From the jitter tutorial documents in Max/MSP, I found that one way for motion tracking is to follow the trace of colour. The object jit.findbounds provides us the function to find the position of visual elements in a specific range of colour from a video which could also be the real time video from a camera. Then it would output a set of data which could be used for manipulating or generating audio and video for output.

Here is a screen shot of the whole Mas patch:

Screen Shot 2014-02-27 at 9.40.40 PM

This patch consists of three sections: the colour tracking part, the graphic generating part and the sound generating part. The same set of data is sent into both audio and video sections at the same time to manipulate the parameters for different effects.

The colour tracking section could also be divided into three parts: video input, colour picker and position tracker. Video input allows data from different sources like cameras, web-cams or video files. The colour picker part allows settings from either directly click on the colour pad or the Suckah object that masked on the video preview window. The position tracker would find out the top-left point and the bottom-right point of that colour range and output them. In this patch I use some mathematical expression to transform the data that illustrating the centre of that colour and the size as well so that we could get the position more precisely.

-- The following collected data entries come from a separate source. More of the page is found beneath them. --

{"compound": "CuTl₂PbN₆O₁₂", "space_group": "Fmmm, orthorhombic", "system": "neutral copper-on-thallium antisite defect, 44-atom cell, from the pure elements", "method": "GGA-PBEsol", "formation energy [eV]": 1.83}
{"compound": "(100)-oriented ordered Mg₀.₄Cd₀.₆Te surface", "space_group": "C2, monoclinic", "system": "15.3 Å film", "method": "HSE03", "calculated smallest direct gap [eV]": 1.593, "measured": "Mg0.4Cd0.6Te (alloy, F-43m): band gap = 2.35 eV (film, 5 K)"}
{"compound": "LaNiSiN", "space_group": "P4/nmm, tetragonal", "method": "DFT-LDA", "density of states within about 0.2 eV of the Fermi level [states/eV per atom]": 0.479}
{"compound": "Cu₂GaAlSe₄", "space_group": "I4̄2m, tetragonal", "method": "r²SCAN+D3(BJ)-ATM", "calculated widest gap near the Fermi level [eV]": 0.676, "calculated gap between filled and empty levels [eV]": 0.676, "measured": "CuAl0.5Ga0.5Se2 (alloy): band gap = 2.21 eV (single crystal, 10 K, from A exciton series, wavelength-modulated reflectivity)"}
{"compound": "CrZrCN", "space_group": "R3m", "method": "PET-OMat-S (machine-learned potential)", "remark": "not the ground state", "shear modulus (Hill average) [GPa]": 134.0, "Young's modulus (Hill average) [GPa]": 337.2, "elastic constant C11 [GPa]": 427.4, "elastic constant C12 [GPa]": 150.3, "elastic constant C13 [GPa]": 143.0, "elastic constant C33 [GPa]": 367.9}
{"compound": "CaCuBi", "space_group": "P4/nmm", "method": "HSE06 hybrid DFT", "remark": "doubtful: it includes the strain energy of another functional's geometry", "formation energy [eV per atom]": -0.59}
{"compound": "(112̄0)-oriented Ga₂AlBAs₄ surface", "space_group": "R3m, rhombohedral", "system": "3.9 Å film", "method": "HSE06 hybrid DFT", "electron affinity [eV]": 3.58}
{"compound": "BaMgAg", "space_group": "Pnma", "system": "(001) surface, 17.9 Å film", "method": "HSE06 hybrid DFT", "remark": "doubtful", "density of states within about 0.2 eV of the Fermi level [states/eV per atom]": 0.615}
{"compound": "(100)-oriented anti-Ruddlesden-Popper Na₄OI₂ surface", "system": "11.6 Å film", "method": "optB86b-vdW", "ionization energy [eV]": 4.56}
{"compound": "(110)-oriented TiTaMoAl surface", "space_group": "P4mm, tetragonal", "system": "11.5 Å film", "method": "rev-vdW-DF2", "density of states within about 0.2 eV of the Fermi level [states/eV per atom]": 0.778}
{"compound": "MgPd₁₄In", "space_group": "P4/mmm, tetragonal", "system": "neutral missing palladium atom (site 2 of 5), 32-atom cell, from the pure elements", "method": "HSE06 hybrid DFT", "remark": "doubtful: it includes the strain energy of another functional's geometry", "formation energy [eV]": 1.31}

The audio part of this patch is made by Russell Snyder, he built a audio adjusting section and a sound generating patch using the concept of river. Using this functions, the data of colour position is used to adjust the panning and volume of sound and at the same time mapped into sound generating. 

Previously I built a section that drawing rectangles using the colour position data, but it seems not that coherent with the sound effects. So I tried to find some other graphics. The Jitter Recipes show us some example of generating stunning visual effects. And I adapted one of the examples, Party Light by Andrew Benson in this patch to make the demo video.


Attached here is a demo video  experiments of audio visual effects using this colour tracking instrument:

Colour Tracking Experiments – AVE 2014 – submission 1 – jz

We have done three takes to exploring different possibilities under different settings of both audio and video. There is still some space for discovering new possibilities of this patch.


At this stage we did develop a effective motion tracking system by tracking the movement of colour. It could either be played on its own as an independent instrument or be combined with works of other group mates to develop some possibilities for the final performance. While using coloured objects in a bigger size, performers would be able to perform on the stage and at the same time tracked by the system. By this means it possible to combine the gestures and digital audiovisual effects together as a coherent performance.

However there is still something to be improved:

1. Sometimes the data of position still seems to flick which might cause some noise, I should improve the patch to smooth the changing of data.

2. The level of brightness could strongly influence the performance of colour tracking system. It seems to perform much better in brighter environment. As the stage of final performance would be pretty dark, I have to figure out a method to improve the performance of video recognition part in poor brightness.

3. Up till now the diversity in graphic aspect seems to be so limited, so more options for interaction would be added afterward.